NEWS

Twelve suitors for OA

Greece’s last-ditch effort to unload a revamped, leaner version of the debt-ridden state carrier, Olympic Airways, has attracted a dozen tentative suitors, the government said yesterday. A Finance Ministry statement said 12 business groups have expressed a non-binding interest in acquiring a majority stake in the new company, which is to be renamed Olympic Airlines and delivered debt-free and with a much trimmer work force to private investors. «Once interested parties are handed all relevant data on the New Olympic Airways, the process will enter the next phase which involves the submission of binding offers,» the statement said.

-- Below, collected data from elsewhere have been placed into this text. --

Properties predicted by machine learning for real and hypothetical materials (not simulated directly)

formula; space group; system; functional; formation energy of a pair of neighbouring anti-site defects [eV]
Mn₈V₄Mo₃Ru₃; No. 65; vanadium–ruthenium anti-site defect pair, charge: 0; ML-DFT (r2SCAN); -0.16
MnVO₃; No. 62; vanadium–manganese anti-site defect pair, charge: 0; ML-r²SCAN+U; 0.86
LaBO₄; No. 15; boron–lanthanum anti-site defect pair, charge: 0; ML-DFT (r2SCAN); 6.08
ordered In₀.₂Ga₀.₈Sb; No. 44; gallium–indium anti-site defect pair, charge: 0; ML-r²SCAN+rVV10; -0.09
TiTeSe; No. 12; tellurium–titanium anti-site defect pair, charge: 0; ML-DFT (r2SCAN); 3.98
NbInSnPd₂Rh₂; No. 87; indium–palladium anti-site defect pair, charge: 0; ML-DFT (r2SCAN); 1.06
ScRu₂; No. 191; ruthenium–scandium anti-site defect pair, charge: 0; ML-DFT (r2SCAN); 2.23
LuB₁₂; No. 225; boron–lutetium anti-site defect pair, charge: 0; ML-DFT (r2SCAN); 9.38
NbFe₆Ge₆; No. 191; iron–niobium anti-site defect pair, charge: 0; ML-DFT (r2SCAN); 2.01
La₃BiO₃; No. 12; bismuth–lanthanum anti-site defect pair, charge: 0; ML-DFT (r2SCAN); 5.89
Ba₃Nb₂O₈; No. 166; oxygen–barium anti-site defect pair, charge: 0; ML-DFT (r2SCAN); 7.00
Sc₃ZnCu₁₆Ni₃Sn; No. 2; zinc–copper anti-site defect pair, charge: 0; ML-DFT (r2SCAN); -0.10
NbPd₂Ag; No. 123; niobium–silver anti-site defect pair, charge: 0; ML-DFT (r2SCAN); 1.08
NiRh2Ge2; I4/mmm; Rh and Ge on each other's sites, charge: 0; ML-DFT (r2SCAN); 2.67
Ba₄N₂ClF; No. 166; nitrogen–chlorine anti-site defect pair, charge: 0; ML-DFT (r2SCAN); 1.31
Ca₈Np₃WN₁₂; No. 2; calcium–tungsten anti-site defect pair, charge: 0; ML-DFT (r2SCAN); 2.12
LaIrRh; No. 189; rhodium–lanthanum anti-site defect pair, charge: 0; ML-DFT (r2SCAN); 3.60
Ni₃Sn; No. 221; nickel–tin anti-site defect pair, charge: 0; ML-DFT (r2SCAN); 2.02
FeCu3; P4/mmm; Cu and Fe on each other's sites, charge: 0; ML-DFT (r2SCAN); -0.11
NbRh; No. 123; niobium–rhodium anti-site defect pair, charge: 0; ML-DFT (r2SCAN); 1.34
SrNiAl₂; No. 63; aluminum–nickel anti-site defect pair, charge: 0; ML-DFT (r2SCAN); 1.62
Sc₄PRh₅; No. 123; scandium–phosphorus anti-site defect pair, charge: 0; ML-DFT (r2SCAN); 1.06
Mg₂TiGeN₄; No. 31; germanium–titanium anti-site defect pair, charge: 0; ML-DFT (r2SCAN); -0.03
Ga₇Zn; No. 225; zinc–gallium anti-site defect pair, charge: 0; ML-DFT (r2SCAN); -0.13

The ministry did not name the 12 suitors, which are expected to include at least two Greek businessmen. However, the head of the Olympic pilots’ union, Christos Stamoulis, told journalists that the list included «two US groups, Chrysler Aviation and Olympic Investors, [Spain’s national carrier] Iberia and two Greek shipowners.» Iberia promptly denied this. There were no further reactions. Amid strikes by Olympic flight attendants who oppose the restructuring and privatization, Parliament passed on September 4 a new law under which the old Olympic Airways will be broken up and its flight operations handed over to a trimmer firm, Olympic Airlines, which will be unencumbered by debt. Olympic ended 2002 some 512 million euros in the red. Furthermore, the new company will only employ some 1,800 people, with the rest of the carrier’s 6,100 staff staying on with the old company and offering services to the new one in a juggling act by which the government intends to ensure that no jobs are lost. The old company will retain control of ground services as well as cargo and technical services. The government is seeking to sell off at least 51 percent of the company, which was founded in 1957 by Greek shipping magnate Aristotle Onassis and was nationalized in the late 1970s. The new company’s share capital is estimated at 140 million euros, calculated from its assets – including aircraft, real estate and the six-circle logo. Previous bids to privatize the company in its old form failed dismally.